The decline reflected a dampening of hopes on the economy and job prospects. It could well be that Americans, having focused on vacations earlier in the summer, are now getting back to concentrating on the economy--and apparently do not like what they see at present.

Within the Conference Board's survey, the present situation index, a measure of the public's reading of current economic conditions, showed sentiment basically flat, with a reading of 45.8, which was down nominally from the 45.9 reading compiled a month ago. In the meantime, consumer expectations, which reflect the outlook for economic activity over the next six months, fell sharply in August, tumbling to 70.5 from 78.4 in July. Originally, that reading had been 79.1.

The prime culprit for the dampening in optimism was a decline in expectations that the job outlook will improve anytime soon. Earlier this month, the government had reported some quickening in non-farm payroll growth. We will get the next payroll reading a week from Friday. Recent weeks have seen some diminution in layoffs, as the employment situation very slowly improves. Notwithstanding that improvement, Americans remain pessimistic about their own situation with respect to job opportunities.

All in all, this was a disquieting report, and one that seems to run counter to the prevailing better news recently seen on the domestic economy. This latest metric underscores the uneven recovery now under way on the business front, and why we continue to see an understated business expansion continuing well into 2013.

#### WHAT IS BEING ASKED
Answer these questions from the text on consumer sentiment:
1. What reading did the present situation index show?
2. To what level did consumer expectations fall in August?
3. What does the text call the prime culprit for the dampening in optimism?

#### RECORDS SUPPLIED

First-principles data

Compound	Symmetry	Case	Method	Remark	Result
Fe2SSe	-	sheet, uniaxially strained by -1.5% along a shortest lattice vector	DFT (PBEsol)	doubtful: the k-mesh, or the interpolation on it, may be too coarse	WF 4.51 eV
Al3PAs2	#156	-3% axial strain in the [11-20] direction	DFT (PBE)	-	theoretical minimum vertical band gap 1.847 eV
| compound | space group | case | theory | remark | highest optical phonon frequency at Γ [1/cm] | experimental value |
|---|---|---|---|---|---|---|
| InAl₃As₂Sb₂ | R3m | at 1.5 GPa | r2SCAN | without LO-TO splitting | 376 | - |
| LiBa₂AgAs₂ | P-6m2 | - | PET-OMAD-S+D3(BJ) (machine-learned potential) | without LO-TO splitting | 361 | - |
| ZrTiAg | I4mm | uniaxial [100] strain of +2% | HSE06 | without LO-TO splitting | 260 | - |
| Hg₃Cd₃S₅Se | P3m1 | - | PBEsol | without LO-TO splitting | 289 | - |
| Ba₂SiO₄ (barium orthosilicate) | I4/mmm | - | r2SCAN+D3(BJ) | without LO-TO splitting | 698 | Ba2SiO4 (Pnma): highest zone-centre phonon 910 cm⁻¹ (powder, Raman) |
| MgZn₂Te₃ | Pmn2₁ | - | PBEsol | without LO-TO splitting | 271 | - |
| cubic double perovskite strontium aluminum tantalate | - | - | PBEsol | without LO-TO splitting | 858 | - |
| Rb₂CdZnP₂ | P-6m2 | - | PBEsol | without LO-TO splitting | 323 | - |
| Lu2PtAl3 | R-3m | - | BEEF-vdW | without LO-TO splitting | 395 | - |
| CrSi₂ (chromium disilicide) | Fddd | +2% (001) biaxial strain | PBEsol | without LO-TO splitting | 505 | CrSi2 (P6222): highest zone-centre phonon 456 cm⁻¹ (the highest Raman-active mode, at 295 K, by Raman spectroscopy, on a single crystal) |
| InAlS2 | C2/c | - | SG4 | without LO-TO splitting | 493 | - |
| TiVSi | P4/nmm | uniaxial ε_[100] = +2%, ε⊥ = 0 | MACE-MPA-0 (machine-learned potential) | without LO-TO splitting | 360 | - |
| YGaCO | R-3m | - | r2SCAN | without LO-TO splitting | 666 | - |
| In₄GaPAs₄ | Imm2 | - | r2SCAN | without LO-TO splitting | 318 | - |
| TiTaB2 | Amm2 | - | SevenNet-l3i5 (machine-learned potential) | without LO-TO splitting | 598 | - |
| BaFeO3 | Pm-3m | -1.5% biaxial strain in the (001) plane | PET-OMat-S (machine-learned potential) | without LO-TO splitting | 455 | - |
| AuC2N3 | Cmcm | - | PET-OMAD-S+D3(BJ) (machine-learned potential) | without LO-TO splitting | 2442 | - |
| baddeleyite-type NbNO | P21/c | +1.5% biaxial strain in the (010) plane | r2SCAN+D3(BJ) | without LO-TO splitting | 810 | - |
| NbRu₃Si₄ | R3 | - | PBEsol | without LO-TO splitting | 438 | - |
| RbNbO₃ (rubidium niobate) | R3m | - | r2SCAN | without LO-TO splitting | 609 | - |
| BeCu₂BrCl₃ | Cm | - | PBEsol | without LO-TO splitting | 538 | - |
| Ag₂GaAlSe₄ | I-42m | - | PET-OMAD-S+D3(BJ) (machine-learned potential) | without LO-TO splitting | 369 | - |
| InScCu₂O₂Te₂ | P4mm | at 15 GPa | r2SCAN | without LO-TO splitting | 573 | - |
| Rh₃PtAl₄ | Pmmm | - | MACE-MPA-0 (machine-learned potential) | without LO-TO splitting | 311 | - |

Simulation summary

crystal  case  theory  remark  quadrupole coupling C_Q of ⁷¹Ga [MHz]
a-InGaZnO4 (cooling rate 270 K/ps)  Ga atom (bonded to 4 O; to 5 O without the defect; 2.38 Å from the defect) at interstitial H (charge +1; as a hydroxyl; nearest metals Zn at 2.2 Å, Ga at 2.4 Å, Zn at 2.6 Å, Zn at 2.7 Å and In at 2.7 Å)  HSE06 on r2SCAN geometries  such values missed their lab check; a learned potential made the glass; the sign means little, as η is near 1  16.9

#### TASK RESULT
1. 45.8
2. 70.5
3. A decline in expectations that the job outlook will improve anytime soon